3- QuickNet has yielded an accuracy of 95.7% on the CIFAR-10 Dataset. This outperforms results of all previous experiments, except one, yet QuickNet represents a group of orthogonal approaches that could be combined, rather than used individually, to yield even better levels of accuracy.
4- Orthogonality when compared to previous models of network compression approaches, which permits realization of speed gains.
The QuickNet Deep Web Network Architecture:
It is currently widely agreed that memory resources, not computational resources, are the primary power consumers in a deep neural network ecosystem. Previous researches have shown that along a commercial 40 nm process, the energy intensive of the DRAM access is 200 times higher than 32 bit multiply. Accordingly, it is clear that in order to create a light weighted neural network architecture, which is also energy efficient, the architecture must rely on minimizing parameters. On the other hand, along with minimization of parameters, intermediate layer activation maps also need a large amount of memory resources, even at inference time. The proposed QuickNet architecture minimized the number of parameters to 3.56 million (using less than 14.24 megabytes at 32 bits), and this can be reduced even more to less than 1 megabyte via using Deep Compression. It has been observed that using Deep Compression with a rate of compression of 15x is more reasonable than the reported rate of 50x.
QuickNet aimed at minimization of parameters due to the fact that the pipeline of Deep Compression already represents an effective, yet simple, pipeline for reducing the model size by 50x via combining quantization with pruning and Huffman coding without sacrificing accuracy. This combination is sufficient, by itself, to significantly reduce the size of the model. Oppositely, working to tame the computational complexity of deep web networks, without sacrificing accuracy, has been significantly lagging behind. Accordingly, QuickNet aims at offering a network with low computational complexity, while maintaining high levels of accuracy.
Results of Testing of QuickNet:
The author of the paper stated that he experimented QuickNet on CIFAR-10 along with data augmentation using Keras framework. A dropout with a value of 0.5 was used along with batch normalization. Cross-entropy loss was used as a loss of function. A validation/test set was used with randomly chosen 6000 images, which were never presented to the network. Accuracy was measured using the validation/test set.

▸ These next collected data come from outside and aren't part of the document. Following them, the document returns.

Q: What does ML-r2SCAN+U give for La$_3$MoO$_7$ (P2$_1$2$_1$2$_1$)?
A: The elastic constant (C11) is 190 GPa.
Estimates, from a fitted model

Columns: ML-estimated volume per atom V₀ [Å³]; ML-estimated modulus of elasticity [GPa]; ML-estimated thermal conductivity [W/(m K)]; ML-estimated melting point [K]
C3Cl4H8MoN2O2: 13.22 16.2 1.89 449
KFeHo4O6F3: 13.54 134 1.92 1818
KNdGa4S8: 23.2 53 1.06 1328
Li0.8Na0.2In2Br5: 29.8 20.4 0.56 596
NaGe7: 21.7 78 11.2 696
Sr0.96Zr0.04Zn2WN4 (Pmn2_1, No. 31): 14.18 133 3.88 1655
I2GePbO8: 15.20 61 1.08 904
CaSm2NiO5: 13.02 175 2.55 2255
Na2Ga4Ge5 (R-3m): 21.6 53 10.7 714
NaYb3F10 (P6_3mc, No. 186): 12.55 103 2.06 1354
Mn2Rb0.5K1.5TeO5: 17.06 57 1.38 1224
Na3Ni2Sc0.97Fe0.03O6: 10.57 150 3.87 1467
Ce4Fe5H2: 16.81 73 3.56 1120
V3NiN: 11.41 265 13.9 1755
Cs3SmGa3Ge12S12I: 27.5 37.3 0.89 1100
K3Nb4Al3O16: 13.86 137 2.05 1645
B2Gd2O8Si: 10.57 214 4.32 1811
BaGeN2: 16.29 112 5.9 1734
Ir0.4Rh0.6Te2: 22.8 112 9.7 1452
LaTlTeSe4: 29.1 41.1 0.58 996
Gd2Sc8Te5: 24.8 87 4.34 1891
NaBiH2P2CO7: 12.74 46.0 1.24 788
TaFe3Br3O6: 18.48 52 2.93 1105
NaHgB5O9: 11.23 63 2.54 952
Sm2Mn2S5: 20.7 87 1.42 1707
C2CeH10O3P3: 11.16 30.1 2.05 581
BAs2H4NO7: 10.55 41.7 1.22 556
Tb3InO: 22.0 131 18.4 1995
Cs5Si21Se23: 28.1 27.7 1.23 997
C3Pt: 12.07 153 31.8 1425
KSm(VS3)2: 22.0 49.2 0.89 1340
Na5SbS3I2: 27.9 25.4 0.61 882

Compound; Functional; Remark; Modulus of elasticity [GPa]
amorphous Ca0.51Si0.49O0.38N0.74; ML-r2SCAN+rVV10; a learned potential made the glass; 114
amorphous Ta2O5-Ga2O3-Nb2O5 (molar ratio 65:23:12); ML-r2SCAN+rVV10; a learned potential made the glass; 86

Estimates, from a fitted model

Table. ML-estimated band-gap energy [electron volts].
Cs6HoRe3H30: 4.5
SrVNO2: 1.8
KIn0.96Si0.04Se2: 2.6
ScAg0.05Tl0.95Te2 [R-3m]: 0.62
Ti6Nb2Fe2Ge3O23: 1.6
Sn0.54Pb0.46Se: 0.22
Ge0.94SPt0.06: 1.4
Mg0.09Zn0.91O: 3.4
Eu0.99Ho0.01CdGeS4: 2.5
La0.91Sb1.09Te1.3Se1.7: 0.54
CdCu17Sn6GeS25: 1.2
O3Ti: 3.0
BiOBr0.21I0.79: 1.7
Li3NbCd3Fe6O16: 2.0
Cs2Sr3(V2O7)2: 3.0
Cs3SbS3: 2.9
Na2BeGeS4: 3.6
AgGa0.41In0.59Te2: 1.1
Zn0.81Mn0.19S: 3.5
Cd2Bi0.8Gd0.2VO6: 2.8
Na6CdSe4: 2.5
BaCoSeF [P4/nmm]: 1.3
Rb2Zn3Se4: 3.0
LiLaMnTe4O12: 3.0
Estimates from a network trained on simulations for materials that may not exist (not simulated directly).

crystal	space group	method	remark	result
CuPd(110)/β-silicon nitride-structured Si3N4(10−10)	-	ML-r2SCAN+rVV10 with HSE06 band edges	-	electron barrier height 3.90 eV
rhombohedral CrBr3(0001)/orthorhombic PdF4(100), lattice match 2	-	ML-r2SCAN+rVV10	this method failed a lab check	separation work 0.34 J/m²
Fm-3m Cu(111) on Pna21 MgGeN2(010), fit 3	-	ML-r2SCAN+rVV10 with HSE06 band edges	this method failed a lab check	electron barrier height 1.91 eV
cubic PbSe(110)/monoclinic BiVO4(11-1) heterointerface	-	ML-r2SCAN+rVV10 with HSE06 band edges	-	E_v(film) - E_v(substrate) 2.27 eV
Rh6Pd13CuHf2Y2	P-3m1	ML-r2SCAN	-	formation energy per atom -0.51 eV per atom
Mn3MgTe4	I2_13	ML-r2SCAN+rVV10	-	CBM effective mass 2.42 m₀
Hf3CuBa16O24	P-1	ML-r2SCAN	-	CBM effective mass 13.7 m₀
TaFe2Te3 (2L)	-	ML-r2SCAN+rVV10	this method failed a lab check	interfacial work of separation 0.340 J/m²
amorphous scandium lanthanum silicon oxide (Sc0.36La0.37Si0.27O1.635)	-	ML-r2SCAN	a learned potential made the glass	formation energy -3.47 eV per atom
Be4In3YO10	P1	ML-r2SCAN	-	static dielectric constant 13.4
ZnS0.75Se0.25/GaAs0.1875P0.8125 on Zn0.25Mg0.75S(110)	-	ML-HSE06 + spin-orbit coupling	this method failed a lab check	E_v(first layer) - E_v(second layer) -1.03 eV
amorphous Ge24Sb12S38Se26	-	ML-r2SCAN+rVV10	a learned potential made the glass	Young's modulus E 17.2 GPa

Learned estimates of DFT results for real and hypothetical materials:

Calculations on In0.0625Al0.125Ga0.8125N/Al0.875Ga0.125N on InN(0001) with ML-HSE06 with spin–orbit coupling yield a predicted band gap of Al₀.₈₇₅Ga₀.₁₂₅N of 1.76 eV. With ML-HSE06 with spin–orbit coupling, we obtain for the InGaP (In content 75%)/InGaAs (In content 62.5%) heterojunction (substrate: GaSb(001)) a predicted band gap of In₀.₆₂₅Ga₀.₃₇₅As of 0.266 eV. Calculations on the InN/In₀.₁₈₇₅Al₀.₆₂₅Ga₀.₁₈₇₅N heterojunction (substrate: GaN(0001)) with ML-HSE06 with spin–orbit coupling yield a predicted band gap of In₀.₁₈₇₅Al₀.₆₂₅Ga₀.₁₈₇₅N of 3.52 eV. Calculations on the Al₀.₆₂₅Ga₀.₃₇₅As₀.₈₇₅Sb₀.₁₂₅/GaAs heterojunction (substrate: In₀.₀₆₂₅Al₀.₈₁₂₅Ga₀.₁₂₅As₀.₉₃₇₅Sb₀.₀₆₂₅(001)) with ML-HSE06 with spin–orbit coupling yield a predicted band gap of GaAs of 1.13 eV. Calculations on Zn0.4375Cd0.5625Se/Cd0.6875Mg0.3125S0.125Se0.875 on InP(001) with ML-HSE06 with spin–orbit coupling yield a predicted band gap of Cd₀.₆₈₇₅Mg₀.₃₁₂₅S₀.₁₂₅Se₀.₈₇₅ of 1.96 eV. Calculations on the InAs/AlGaAs (Al content 56.25%) heterojunction (substrate: InAs₀.₅₆₂₅P₀.₄₃₇₅(001)) with ML-HSE06 with spin–orbit coupling yield a predicted band gap of Al₀.₅₆₂₅Ga₀.₄₃₇₅As of 1.10 eV. With ML-HSE06 with spin–orbit coupling, we obtain for the In₀.₁₈₇₅Al₀.₅₆₂₅Ga₀.₂₅As/InAlP (In content 81.25%) heterojunction (substrate: InAs(001)) a predicted band gap of In₀.₈₁₂₅Al₀.₁₈₇₅P of 1.22 eV. Calculations on the InAs/Zn₀.₅Cd₀.₅Se₀.₆₈₇₅Te₀.₃₁₂₅ heterojunction (substrate: In₀.₃₇₅Al₀.₆₂₅As(001)) with ML-HSE06 with spin–orbit coupling yield a predicted band gap of Zn₀.₅Cd₀.₅Se₀.₆₈₇₅Te₀.₃₁₂₅ of 1.38 eV. Calculations on the In₀.₅Al₀.₀₆₂₅Ga₀.₄₃₇₅As/GaAs heterojunction (substrate: InP(110)) with ML-HSE06 with spin–orbit coupling yield a predicted band gap of GaAs of 0.543 eV. Calculations on the SiGe (Ge content 18.75%)/SiGe (Ge content 28.125%) heterojunction (substrate: Si₀.₅Ge₀.₅(110)) with ML-HSE06 with spin–orbit coupling yield a predicted band gap of Si₀.₇₁₈₇₅Ge₀.₂₈₁₂₅ of 1.00 eV. With ML-HSE06 with spin–orbit coupling, we obtain for the ZnSSe (Se content 75%)/GaAsSb (Sb content 18.75%) heterojunction (substrate: ZnSe(001)) a predicted band gap of GaAs₀.₈₁₂₅Sb₀.₁₈₇₅ of 0.99 eV. With ML-HSE06 with spin–orbit coupling, we obtain for the In₀.₁₂₅Al₀.₄₃₇₅Ga₀.₄₃₇₅P/AlGaP (Al content 6.25%) heterojunction (substrate: GaAs(001)) a predicted band gap of Al₀.₀₆₂₅Ga₀.₉₃₇₅P of 1.55 eV. Calculations on the Zn₀.₂₅Mg₀.₇₅S₀.₅₆₂₅Se₀.₄₃₇₅/SiGe (Ge content 68.75%) heterojunction (substrate: Si(001)) with ML-HSE06 with spin–orbit coupling yield a predicted band gap of Si₀.₃₁₂₅Ge₀.₆₈₇₅ of 0.74 eV. With ML-HSE06 with spin–orbit coupling, we obtain for AlAs0.8125Sb0.1875/GaAs0.0625Sb0.9375 on GaAs(001) a predicted band gap of GaAs₀.₀₆₂₅Sb₀.₉₃₇₅ of 0.549 eV. With ML-HSE06 with spin–orbit coupling, we obtain for the AlP/In₀.₃₁₂₅Ga₀.₆₈₇₅As₀.₁₈₇₅P₀.₈₁₂₅ heterojunction (substrate: Ge(110)) a predicted band gap of In₀.₃₁₂₅Ga₀.₆₈₇₅As₀.₁₈₇₅P₀.₈₁₂₅ of 1.80 eV. Calculations on In0.1875Ga0.8125As0.9375Sb0.0625/Zn0.25Mg0.75Se0.0625Te0.9375 on MgS0.6875Se0.3125(110) with ML-HSE06 with spin–orbit coupling yield a predicted band gap of Zn₀.₂₅Mg₀.₇₅Se₀.₀₆₂₅Te₀.₉₃₇₅ of 1.55 eV.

compound  symmetry  method  hole effective mass m_p* [m_0]
Na2PbZnO4  P2/m, #10  ML-r²SCAN+U  2.51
formula & symmetry & case & functional & result \\
\hline
($\bar{1}$11) triclinic ordered Hf$_{0.5}$Ti$_{0.5}$S$_{2}$ surface & P$\bar{1}$, #2 & from the bulk band edges & ML-HSE06 hybrid DFT & ionization potential 6.7 eV \\
amorphous Si38Ta34La28 oxynitride with 37% N & - & - & an ML model of a learned potential & density 5.9 g/cm³ \\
Estimates, from a fitted model

compound | ML-estimated total thermal conductivity [W/(m K)]
CeSbO2Cl2 | 1.29
ErBa4B3O10 (Cm) | 1.58
erbium chromium phosphide ErCr2P2 | 12.7
iron magnesium titanium oxide Fe1.4Mg0.6TiO4 | 3.02
Fe4HfO8 | 4.89
RbAs0.8Ta0.2F6 | 1.14
GdCdH3O9S2 | 1.41
SrFBaBiS3 | 0.78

Y2Tl3 [P4/m, No. 83] was studied in ML-r2SCAN, where its lowest plasmon frequency equals 11.5 eV. Within ML-HSE06, Cs2KPb3Te(CO3)2F3 [P3m1, No. 156] is found to have a predicted Eg^dir of 3.32 eV. the Ba5GeO4Br6 (11-1) surface [C2/c, No. 15] (from the bulk band edges) was studied in ML-HSE06, where its CBM depth below vacuum equals 0.69 eV. K2PdF [P2_1, No. 4] was studied in ML-DD-r²SCANH with spin-orbit coupling, where its lowest direct band-to-band transition energy minus band gap in DD-r2SCANH equals 0.127 eV. Within ML-r2SCAN, Ti18V3N6O32 [P2_1, No. 4] is found to have a VB1–VB2 splitting in the spin channel of the VBM of 0.011 eV. Ba2SrYO4 [P2/m] was studied in ML-r2SCAN, where its interband contribution to ε2 at 1.5 eV equals 0.528. Within ML-r²SCAN+rVV10, Cd2TeS [I-42d] (at 300 K) is found to have a heat-capacity-weighted anharmonic linewidth (% of frequency) of 2.12. Within ML-r2SCAN, Sc6CrNi3P10 [Pmc2_1, No. 26] is found to have a net magnetization of 0.001 Bohr magnetons per atom. Within ML-r²SCAN+rVV10, AsSbSe glass (atomic ratio As:Sb:Se = 19:6:75) (remark: a learned potential made the glass) is found to have a ⟨CN⟩ of 2.3. ReTi5 [P-6m2, No. 187] was studied in ML-r2SCAN, where its magnitude of the spin polarisation P at the Fermi energy equals 0.5 %. Ba3TcTi2O9 [P6_3mc, No. 186] (T = 300 K) was studied in ML-r²SCAN+U, where its 4ph percentage of the scattering rate of heat-carrying modes equals 5.42. Within ML-r2SCAN, Ni6BSn2 [P-62m] is found to have a hydrostatic bulk modulus of 179 GPa. Within ML-r2SCAN, RhPtC2 [P4/mmm] is found to have a lowest plasmon frequency of 12.8 eV. Rb3Nb4Tl4ClO14 [Cc, No. 9] was studied in ML-r²SCAN+rVV10 and r²SCAN, where its total infrared absorption intensity equals 25047 km/mol. Within ML-r²SCAN+rVV10, Y8HfN8F2 [R3m, No. 160] is found to have a cohesive energy per atom of 6.64 eV per atom. Within ML-r2SCAN, a neutral Ba vacancy in BaFe2 [P63/mmc] (Ba-rich) is found to have a change in total magnetization of 0.52 μ_B.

QuickNet testing exhibited an accuracy of 95.7%, which corresponds to an error rate of 4.3%. This is higher than all current deep network architectures, except Fractional Max Pooling. However, the QuickNet approach is orthogonal to that of Fractional Max Pooling and can be used in combination, yet the author of the paper chose to forgo it due to the following reasons:
1- To promote computational tractability as all the current implementation approaches of Fractional Max Pooling take much longer (reaching 15x in Lasagne) when compared to conventional pooling methods without producing any optimization effects.
2- To promote memory tractability due to the fact that memory resources consume the most energy and this can increase even more when Fractional Max Pooling is used.
One of the most interesting features of QuickNet is its significantly fast architecture convergence (within 70 epochs, 80% accuracy). This can open the door to networks’ updating and local training in the near future.
Even much better results can be yielded with further hyperparameter research along with experimentation using various adaptive optimizers e.g. RMSProp or Adam.